Topics will be presented from industry leaders including AVX, DuPont, NXP Semiconductors, Oak Mitsui, Omega Technologies, Samsung and leading research institutions like Georgia Tech, Fraunhofer Institute, IMEC, University of Arkansas and others.
Passive technologies are essential for implementing smaller, cheaper and faster products. This workshop is an opportunity for passive integration developers to interact with industry leaders who are bringing these technologies to the marketplace.
Members of DuPont’s technical staff will chair a session and give two separate presentations at the workshop: Performance Improvements Through the Use of Embedded Capacitors in Flip-Chip IC Packages , scheduled for Thursday, November 15.
On November 16, The Use of Embedded Planar Capacitors for I/O Decoupling will be presented.
For more details, please visit www.imaps.org/passives
Performance Improvements Through the Use of
Embedded Capacitors in Flip-Chip IC Packages
Daniel Amey, Karl Dietz and William Borland
Dupont Electronic Technologies
Research Triangle Park, NC
The integration of embedded Thick Film capacitors and polyimide based planar capacitor laminate materials in IC packages has been investigated by a joint program sponsored by DuPont with the Georgia Institute of Technology Packaging Research Center (PRC). The PRC provided fabrication, electrical modeling and simulation and DuPont provided the component materials. Test vehicles with different designs were fabricated and tested. The test vehicles included embedded ceramic-fired-on-foil Thick Film capacitors with microvia interconnects and structures with planar capacitor laminate layers. Build-up dielectric layers were interconnected by semi-additive processing and laser microvia technology. Measured electrical performance data were used to create models of alternative package designs and to perform simulations to determine the designs offering the most effective power delivery and noise decoupling in accordance with substrate feature needs projected by the ITRS roadmap. The presentation will include integration of capacitors into substrate layers in close proximity to the IC, capacitor interconnections designed for low inductance and low impedance and achieving low target impedance over a mid-frequency range through capacitor designs and arrays resulting in a range of different resonance frequencies.
The Use of Embedded Planar Capacitors for I/O Decoupling
Daniel Amey, Karl Dietz and Sounak Banerji
DuPont Electronic Technologies
Research Triangle Park, NC
Current trends in the electronic industry for increasing miniaturization of electronic products has led to the integration of components within semiconductor packages and boards.
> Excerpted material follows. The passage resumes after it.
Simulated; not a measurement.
{"formula": "SrPtGa3", "space_group": "I4mm", "property": "orbital make-up of the electronic states", "method": {"name": "r²SCAN, with Löwdin's projections of the states", "program": "our DFT code", "known_error": "In our tests on 61 crystals, our DFT code and VASP agreed within 0.05 eV on a centre and 1 point on a share nine times in ten, but another choice of orbitals often changes a share by 10 to 60% of itself, and typically moves a centre by 0.1 eV, or by 0.3 for an early metal's d and 0.7 for a metal's p."}, "notes": ["Our DFT code projects the states on free atoms' orbitals, made orthogonal by Löwdin's method, and our own script averages over energy, so counts and shares are approximate.", "A shell's centre is the mean energy of the middle 80% of its filled states, over all its element's atoms, and its marks are the means around their 10% and 90% points. Its count includes its share of the bonds, so a formally empty shell has one too.", "Energies are from the Fermi level, and states are counted down to −12 eV, or −17 for Ga 4s and Ga 4p. A shell may have gaps between its marks, so its centre is a mean and needn't be a level. Weight in a distant band can pull a mark far out, and the centre too.", "Densities of states are of both spins, and are converged to about 5%, except beside narrow peaks and in dips. Those at the Fermi level are averaged over about 0.1 eV, so beside a steep edge they take in its tail.", "The rest of the states lies in shells that aren't named, such as most elements' outer s, or in no orbital, as between the atoms. Most metals' empty p shells aren't projected on, so their neighbours' counts and shares take in part of that weight.", "The empty d shell of Sr is projected on for the shares, and not for the counts.", "The d shell of Sr is wide enough to take in part of the neighbours' states, so its weight at the Fermi level can be too high.", "These states are calculated without spin–orbit coupling, which would split Pt 5d."], "structure": {"cell": {"a": 4.378, "c": 10.663}, "sites": [["Sr", "2a", 0, 0, 0], ["Pt", "2a", 0, 0, 0.3696], ["Ga", "2a", 0, 0, 0.6042], ["Ga", "4b", 0, 0.5, 0.2506]], "relaxed_in": "r²SCAN", "starting_structure": "a calculated one from the Alexandria database"}, "values": {"filled_shells": {"Pt 5d": {"electrons_per_atom": 9.1, "centre_eV": -3.52, "lower_mark_eV": -5.0, "upper_mark_eV": -1.9}, "Ga 4s": {"electrons_per_atom": 1.2, "centre_eV": -6.33, "lower_mark_eV": -9.4, "upper_mark_eV": -1.8}, "Ga 4p": {"electrons_per_atom": 2.2, "centre_eV": -3.13, "lower_mark_eV": -7.6, "upper_mark_eV": -0.5}}, "states_at_the_fermi_level_per_eV_per_atom": 0.39, "mean_states_per_eV_per_atom_in_ranges_from_the_fermi_level": {"−1.5 to 0 eV": 0.44, "−0.3 to 0 eV": 0.39, "0 to 0.3 eV": 0.41, "0 to 1.5 eV": 0.34}, "shares_at_the_fermi_level_percent": {"Ga 4p": 53, "Sr 4d": 20, "Pt 5d": 13, "Ga 4s": 8, "the rest": 6}, "states_at_the_fermi_level_per_eV_per_atom_of_its_element": {"Sr 4d": 0.39, "Pt 5d": 0.26, "Ga 4s": 0.055, "Ga 4p": 0.35}}, "ground_state": {"method": "r²SCAN", "program": "our DFT code", "energy_above_hull_meV_per_atom": 22, "magnetic_order": "none"}, "notes_on_the_results": {"notes": ["Within 1.5 eV of the Fermi level the density of states, per eV and atom and averaged over about 0.1 eV, is highest (0.54) at −0.50 eV. Within 1.5 eV of the Fermi level it is lowest (0.20) at +1.45 eV.", "The remaining notes are on the crystal's structure and ground state.", "The crystal lies 22 meV per atom above another structure of this formula, one built by analogy with a form of SrPdGa₃, in space group Cmcm."]}, "run_times": {"this_property": ["Our DFT code, r²SCAN single point with density of states, 2 runs (5 atoms, 9×9×9 k-mesh, 16×16×16 k-mesh for the density of states): 57 to 58 s each on 4 vCPUs (AMD EPYC).", "Of these, the runs added for the analysis of the shells (methods run: r²SCAN) used 3.9 vCPU-minutes.", "Of these, the runs added for the analysis of the Fermi level (methods run: r²SCAN) used 3.8 vCPU-minutes.", "A calculation may also rest on runs that weren't added for it."]}}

Traditionally, discrete decoupling capacitors placed on the surface of the board or the package have been used to decouple active switching circuits. However, with increasing clock rates and their higher harmonics, decoupling has to be provided in the GHz range. Discrete decoupling capacitors are no longer effective in this region because of the increased inductive effects of the current paths of the capacitors. This limits their effectiveness to a maximum of 200 to 400 MHz. Inclusion of embedded planar capacitor laminates in the stackup have shown improvements in the overall power system impedance profile and have been shown to exhibit better noise performance. The main contributor to this superior performance is the reduced inductive effect resulting from conductive planes and thinner dielectric of the embedded laminate.
This presentation discusses the performance of various embedded planar capacitor laminates in decoupling input/output (I/O) circuits. High frequency circuits were designed to demonstrate power system noise reduction and noise coupling suppression between signal traces and power-ground planes. Based on measured results, simulations for different interconnect configurations and thickness’ of embedded planar capacitor laminates were performed The presentation will describe the high frequency passive test vehicles and an active test vehicle designed to compare the simultaneous switching noise improvement of the I/O return current path. Simulations will be presented for high speed single ended and differential buses with data rates of 1Gbps, 5Gbps and 10Gbps. Power system simultaneous switching noise and signal jitter and attenuation (eye diagrams) using embedded capacitor laminates with different constructions and thickness’ will be compared.